A number of geostationary satellites are quite large and/or appear in clusters. Moreover, many of them have large reflectors pointing to Earth (e.g. satellite TV sats). Finally, these satellites are located at roughly $\frac{1}{10}$ the distance Earth-Moon.

This made me wonder: Have hams ever used (clusters of) geostationary satellites as passive microwave reflectors? What equipment would be necessary?

Answer 1

I'm going to make an educated guess and say no. Here's my reasoning:

Consider the difficulty in just communicating with a satellite. See What is a link budget, and how do I make one? or What gain do I need to talk to SO-50 with my HT?

Geostationary orbit is much farther away than SO-50 and thus requires more gain, or more power.

Now if we are using this as a passive reflector, reasonable assumptions are that:

1. even with a pretty high gain antenna, most of our transmitted energy will miss the satellite.
2. most of the reflected energy won't be reflected back at the intended receiver back on Earth.

We can estimate both of these effects. Let's say we are transmitting with an isotropic antenna. (We wouldn't actually, but we can then work backwards to figure out how much gain we would need actually). Say we transmit with 1W. Any sphere centered on that transmitter will have 1W of power in it. By the time that sphere reaches the satellite at geostationary orbit, the sphere will be 35,786km in radius, and its area will be:

$$ A = 4 \pi (35786km)^2 \approx 1.6 \cdot 10^{16} m^2 $$

Thus, our power density at geostationary orbit is

$$ \frac{1W}{1.6 \cdot 10^{16} m^2} = \frac{6.3 \cdot 10^{-17}W}{m^2} $$

How much of this might be intercepted?
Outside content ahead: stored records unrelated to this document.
Learned estimates of DFT results (not first-principles results)

[ML-r²SCAN] LaCaNTe in R3m: highest electromechanical coupling k² in the thickness-shear mode = 8.9 %
[ML-r²SCAN] CuGd3GeS7 in P6_3: highest electromechanical coupling k² in the thickness-shear mode = 20.0 %
[ML-r2SCAN+rVV10 and r2SCAN] BiTeF in P3m1: highest electromechanical coupling k² in the thickness-shear mode = 15.1 %
[ML-r2SCAN+rVV10 and r2SCAN] Zn7Ca6P18 in Fdd2: highest electromechanical coupling k² in the thickness-shear mode = 1.0 %
[ML-r2SCAN and HSE06] CrBeTb3S7 in P6_3: highest electromechanical coupling k² in the thickness-shear mode = 1.9 %
[ML-r²SCAN] AgBGeO4 in I-4: highest electromechanical coupling k² in the thickness-shear mode = 2.1 %
[ML-r²SCAN] V2Ni4O9 in P2_1: highest electromechanical coupling k² in the thickness-shear mode = 3.0 %
[ML-r2SCAN and PBEsol+U] TiAg2SiS4 in Pmn2_1: highest electromechanical coupling k² in the thickness-shear mode = 4.7 %
[ML-r2SCAN+rVV10 and PBEsol+U] CuZnMn7Mg7Te16 in P-4m2: highest electromechanical coupling k² in the thickness-shear mode = 0.3 %
[ML-r2SCAN+rVV10 and r2SCAN] SnAu2SrSeS3 in P1: highest electromechanical coupling k² in the thickness-shear mode = 9.7 %
[ML-r²SCAN] Ca2CeSi8O20 in I422: highest electromechanical coupling k² in the thickness-shear mode = 0.0 %
[ML-r²SCAN] Li4Sr3P3O12I in P-43n: highest electromechanical coupling k² in the thickness-shear mode = 1.8 %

A fitted model's guesses for real and hypothetical materials (not first-principles results):

ML-DFT (r2SCAN) run on Mg3Ni7Se4 (I4/m) finished: interband ε2 (0.5 eV) = 49
ML-DFT (r2SCAN) run on Zn2CuO3 (Cc) finished: transverse sound speed = 2.47 km/s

Output of a DFT surrogate for real and hypothetical materials (not simulated directly)

| Crystal | Symmetry | System | Method | Remark | Result |
|---|---|---|---|---|---|
| Ni (001) on top of WO$_{2}$ (100) | - | - | ML-r²SCAN+rVV10 | this method failed a lab check | contact angle 99 ° |
| ordered CdSn$_{0.5}$Si$_{0.5}$As$_{2}$ | I-4, #82 | - | ML-r2SCAN | - | maximum piezoelectric energy-harvesting figure of merit (FOM) 0.10 GPa |
| ZnSrO$_{2}$ | Pna2$_{1}$, #33 | - | ML-r2SCAN | - | m$_{dh}$* 6.0 m0 |
| ZnCd$_{6}$As$_{2}$N | P2$_{1}$/c, #14 | - | ML-r²SCAN+rVV10 | - | cell volume per atom 20.6 Å^3/atom |
| ordered Ni$_{3}$P$_{0.5}$As$_{0.5}$ | P4/mmm, #123 | - | ML-r2SCAN | - | 66 component of the elastic stiffness tensor in Voigt notation 78.0 GPa |
| Pd$_{5}$Ga$_{14}$InSc$_{34}$Zr$_{7}$ | P-3m1, #164 | - | ML-r2SCAN | - | Pugh's ductility index (B/G) 1.81 |
| Ta4Zn3Pt3W9N4 | I4/m | - | ML-r2SCAN | - | formation energy per atom including spin-orbit coupling -0.45 eV per atom |
| Ba$_{2}$S$_{3}$ | I4$_{1}$md, #109 | - | ML-r2SCAN | - | calculated density 4.20 g/cm^3 |
| Ni2(SO3)(SO4) | P-1 | - | ML-r2SCAN | - | Debye temp. (from avg. phonon frequency) 911 K |
| C18H26MgW8O10Nb2 | P-1 | - | ML-r²SCAN+rVV10 shifted to the HSE06 gap | - | direct-transition absorption onset at α = 1 × 10⁴ cm⁻¹ 2.47 eV |
| Mg$_{3}$Se$_{2}$S | Cc, #9 | S on the Se site (S$_{Se}$) | ML-r²SCAN+rVV10 with HSE06 band edges | further charges may be stable | acceptor level (-1/0) below E$_{c}$ 0.01 eV |
| Sr4ZrGeO8 | P21 | - | ML-r2SCAN | - | Poisson coefficient 0.276 |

AuSrAs₂ (Cmcm, orthorhombic) by ML-r²SCAN => elastic stiffness C11 94 GPa
Al₂Pd₃PtY₂ (P3m1, trigonal) by ML-r²SCAN => elastic stiffness C11 183 GPa
Rh₅Mn (Amm2, orthorhombic) by ML-r²SCAN => elastic stiffness C11 400 GPa
K3Ag2PdF9 (P2221) by ML-r²SCAN => elastic stiffness C11 58 GPa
Learned estimates of DFT results for possibly hypothetical materials (not first-principles results).

ML-r2SCAN predicts that cubic VLaGeZn [F4̄3m] has a real permittivity ε′ at 633 nm of 4.7.

ML-r2SCAN gives tetragonal CaMg₃Co₄ [P4/mmm] a real permittivity ε′ at 633 nm of -5.9.

ML-r2SCAN predicts that orthorhombic Y₆MgNi₅ [Cmmm] has a real permittivity ε′ at 633 nm of 0.7.

ML-r2SCAN gives tetragonal BaLa₂YCu [P4/mmm] a real permittivity ε′ at 633 nm of -6.8.

ML-r2SCAN predicts that orthorhombic Y₄As₃O₄ [Amm2] has a real permittivity ε′ at 633 nm of 6.5.

ML-r2SCAN gives orthorhombic Sr₂Ni₃Sn₂ [Pmma] a real permittivity ε′ at 633 nm of -3.0.

ML-r2SCAN predicts that tetragonal La₁₅Ge₃Pd₂Se₆S₄ [P4/mmm] has a real permittivity ε′ at 633 nm of 1.7.

ML-r2SCAN predicts that Hf2LuGa4 [I4/mmm] has a real permittivity ε′ at 633 nm of 4.5.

ML-r2SCAN with HSE06 band edges predicts that a film of VPd2 on AlGaAs2(110) (remark: this method failed a lab check) has an electron injection barrier of 0.92 eV.
ML-r2SCAN+U gives Rb4VF6 [#167] an enthalpy of formation of -2.95 eV atom⁻¹.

Machine-learning estimates for materials that may not exist (not first-principles results):

SrCa3YSc3Al16 (space group P4/nbm)
functional: ML-r²SCAN
imaginary dielectric function ε2 (interband only) at 5 eV: 6.52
Learned estimates of DFT results for materials that may not exist:

| Compound | Symmetry | Theory | max. atomic-sphere spin moment m_s [μ_B] |
|---|---|---|---|
| (IO2)RuF6 | P2/c | ML-r2SCAN+rVV10 | 1.41 |
| La2MnGa3 | Pnna | ML-r²SCAN | 3.92 |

Compound	Method	Remark	Formation energy relative to the pure elements [eV per atom]
Hf13Mo73Zr14 glass	ML-DFT (r2SCAN)	a learned potential made the glass	0.21
amorphous Ta0.77K0.23O2.04	ML-r²SCAN+rVV10	a learned potential made the glass	-2.96
amorphous Al0.58Ta0.42O1.92	ML-r²SCAN+rVV10	a learned potential made the glass	-3.11
amorphous Hf0.57Ga0.43O1.785	ML-r²SCAN+rVV10	a learned potential made the glass	-3.05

Estimates, from a fitted model

At room temperature, KSbIn2Se6 has an ML-estimated volume per atom of 29 Å³.

Panel (b): rhombohedral RbBa3IrO6 (R-3c), room-temperature ML-estimated atomic volume Ω 17.75 Å³.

At the ML-r²SCAN+rVV10 level, Y and Nb on each other's sites in Y2NbSe6 [C2/m] (charge: 0) shows an energy required to interchange two atoms on nearby lattice sites of 0.55 eV. At the ML-DFT-r2SCAN level, a (010) slab of Pt₅Sr₂ [Ibam] shows a γ_surf of 1.14 J/m². According to ML-r²SCAN+rVV10, a-SiO₂-La₂O₃-MgO (molar ratio 63.7:27.4:8.9) (remark: a learned potential made the glass) has a material density of 4.44 g/cm3. According to ML-r²SCAN with HSE06's shift, a-Se₆₈Ge₂₈Sb₄ (remark: a learned potential made the glass; this method failed a lab check) has a predicted Tauc bandgap Eg of 1.64 eV. According to ML-DFT-r2SCAN, a (102) slab of AgAu₆Pt [P4/mmm] has an electron work function of 5.05 eV. According to ML-r²SCAN+rVV10, K2YInCl6 [R3] has a CBM effective mass of 1.97 m_e. According to ML-HSE06 + spin-orbit coupling, the InAs/In₀.₆₂₅Ga₀.₃₇₅As₀.₈₁₂₅Sb₀.₁₈₇₅ heterojunction on a (001) GaSb substrate (remark: this method failed a lab check) has a conduction band offset ΔEc (positive if lower in InAs) of 0.08 eV. At the ML-HSE06 + spin-orbit coupling level, the CdₓMg₁₋ₓS (x = 0.1875)/In₀.₃₁₂₅Al₀.₁₈₇₅Ga₀.₅P heterojunction on a (110) GaAs substrate (remark: this method failed a lab check) shows a conduction band offset ΔEc (positive if lower in Cd₀.₁₈₇₅Mg₀.₈₁₂₅S) of 0.05 eV. According to ML-DFT-HSE06, GeN₄Nb₄O₁₂Zr₃ [Cm] has a predicted bandgap energy of 3.22 eV. At the ML-DFT-r2SCAN level, Nb₃O₂₄P₆Te [Pmm2] shows a shear modulus of 30.8 GPa. At the ML-DFT-r2SCAN level, Ta3V on amorphous ZrO2 with 4.5 O/nm² between them (remark: a learned potential made the glass) shows an unrelaxed work of adhesion of 3.42 J/m². According to ML-r²SCAN with HSE06 band edges, tantalum-site tungsten in aluminum tantalate [I4₁md] (remark: further charges may be stable) has an ε(+/0) − Ev of 2.76 eV.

Let's say we have something really big, like Envisat. It's largest face is 26m by 10m, for an area of $260m^2$. Let's say everyone is launching huge satellites into geostationary orbit for us to use as reflectors, and we can hit 100 of them. We then have an area of $26000m^2$ to intercept our transmission. Given our power density at that distance, the power intercepted is then:

$$ \require{cancel} \frac{6.3 \cdot 10^{-17}W}{\cancel{m^2}} \cdot 26000\cancel{m^2} \approx 1.6 \cdot 10^{-12}W $$

Compared to the 1W we were transmitting with, our loss is:

$$ 10 \cdot \log_{10} \frac{1.6 \cdot 10^{-12}W}{1W} \approx -118dB $$

You can make up for some of this with antenna gain. You can increase transmitter power. But then, you have to have enough power left to communicate from the satellite reflectors back to Earth, which is a similar problem to talking to an ordinary communication satellite. Only, you must do it without the benefit of antenna gain on the satellite, since they are just pieces of trash unlikely to be pointed in the right direction. Plus, they probably aren't very efficient reflectors.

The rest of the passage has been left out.